Eighth Avenue Development Group, Peak Construction and Cornerstore Architecture were involved in the building’s construction. B.C. Hydro also provided design assistance and resources to help achieve the Passive House standards.

The Courier profiled The Heights in 2016. Read about it here.

 

 

In a press release, Robertson stated: “It’s incredibly exciting to open The Heights, a shining example of how the private sector can help Vancouver create housing and reach our goal of becoming the greenest city in the world, one building at a time.”

It’s anticipated that residents’ annual heating energy bill will be one tenth of the average annual cost for a conventional homes of the same size.

“Our goal at Eighth Avenue is to be among the leaders developing the world’s most innovative, high-performance residential buildings,” Ed Kolic, principal of the Eighth Avenue Development Group, said in the same press release. “With The Heights, we’ve brought that to this East Vancouver community — a premium sustainable building that’s healthier, quieter, simpler to operate and uses less energy to heat than any other form of standard building.”

 

 

The Heights is among a growing number of buildings aiming to meet the Passive House standard. According to the city, 34 Passive House projects, featuring a total of 1,010 dwelling units, have been approved or are in the process of being approved in Vancouver. There are another 26 projects, which feature 630 dwelling units, in the works, which may or may not proceed to applications.
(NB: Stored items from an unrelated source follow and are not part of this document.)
SrBiNbO5 (P21/c) / r2SCAN meta-GGA / E_form -2.6 eV/atom
HfTa2O7 (Pnma) / r2SCAN+rVV10 / volumetric mass density 9.46 g/cm3 / energy above the convex hull of competing phases 49 meV per atom / atomisation energy per atom 7.63 eV/atom
MnGa(AsO4)2 (C2) / HSE06 hybrid DFT / maximum magnetic moment on an individual atom 3.20 μB / μ_0M_s 0.25 T / min(E_non-FM) − EFM 0.0 meV per magnetic atom
Mn2Co2C (P4/mmm) / r2SCAN meta-GGA / shear modulus 99 GPa / Young's modulus 243 GPa
Zr4PtSi4 (C2/m) / r2SCAN meta-GGA / electrical resistivity at 300 K 41 micro-ohm cm
Al4GeC2 (P-3m1) / r2SCAN meta-GGA / E_form 0.1 eV/atom
Ni2Bi (Pmma) / the learned potential PET-OMATPES, at its own relaxed structure and not DFT's / equilibrium volume predicted by a machine-learned interatomic potential 19.55 Å^3/atom / E_f (MLIP energies, MLIP-relaxed geometries) 0.035 eV/atom / energy relative to competing phases from a machine-learning potential at its own optimized geometries 35 meV per atom
cobaltic oxide (C2/m) / HSE06 hybrid DFT / calculated lowest direct bandgap 2.76 eV
NiFeHfO5 (P21/c) / r2SCAN+U+rVV10 / volumetric mass density 7.55 g/cm3 / energy above the convex hull of competing phases 65 meV per atom
MnFe2NiAl2 (Amm2) / GGA-PBEsol / bulk elastic modulus 184 GPa
Ti2CO2 (P-6m2) / r2SCAN+rVV10 / E_form -2.2 eV/atom
FeGaGe2 (R-3m) / r2SCAN meta-GGA (remark: the magnetic order is undecided) / net magnetic moment μ 0.6 μ_B/atom
LaSc2Ge3 (P21/c) / r2SCAN meta-GGA / volumetric mass density 5.63 g/cm3 / energy above the convex hull of competing phases 78 meV per atom / atomisation energy per atom 4.78 eV/atom / N(EF) 0.53 per eV per atom
Mn3VO4 (Cmmm) / r2SCAN+U / volume 11 Å^3/atom
MnNbN (P4/nmm) / r2SCAN meta-GGA / shear modulus 122 GPa / Young's modulus 304 GPa
YRhWO6 (P21/c) / r2SCAN meta-GGA / E_form -2.4 eV/atom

While “The Heights” is currently the largest Passive House project in Canada, it may not be for long.

Landa Global Properties is proposing two residential towers at 1444 Alberni St. and 740 Nicola St. in the West End, which envision meeting the Passive House standard.

The proposal is at the rezoning application stage but, if approved, the condos would be among the world’s tallest Passive House towers. Frank O’Brien from Western Investor outlined that project, and the challenges it faces, in October 2017. Read about it here

(A Passive House database, a project by the Passive House Institute, the Passivhaus Dienstleistung GmbH, the IG Passivhaus Deutschland and the iPHA (International Passive House Association) and Affiliates, tracks buildings built to the Passive House standard here.)

The Passive House approach is also being used for much smaller buildings in Vancouver, including a recently built home, as well as a multi-family home, in East Vancouver.

Meanwhile, construction on a cohousing project in the Riley Park neighbourhood, which is being built to meet Passive House standards, is expected to start in April, while a rezoning application is in the works for a “cohousing lite” complex at the corner of Main Street and Ontario Place that also proposes to meet the Passive House standard. (Stories about those projects can be found here and here.)

Last summer, Passive House Canada staged an “Ice Box Challenge” to compare how fast a one-tonne block of ice would melt in a super-insulated box built to the Passive House standard, as compared to one built to existing building codes. After three weeks, the ice in the Passive House box weighed 639 kilograms, while the one in the building code box weighed 407 kilograms. 

Buildings are the largest source of emissions in Vancouver, according to the City of Vancouver, producing more than half of the city’s total emissions in 2014. The city says Passive House design, and other net-zero or green buildings, will help it meet its zero-emissions target for new buildings by 2030.

The city's zero-emission building plan went to council in July 2016. That plan outlined steps to make the targets. The first step in the plan was a rezoning bylaw that council approved in November 2016, followed by building code updates focusing on energy efficiency, which came into effect May 1 of last year.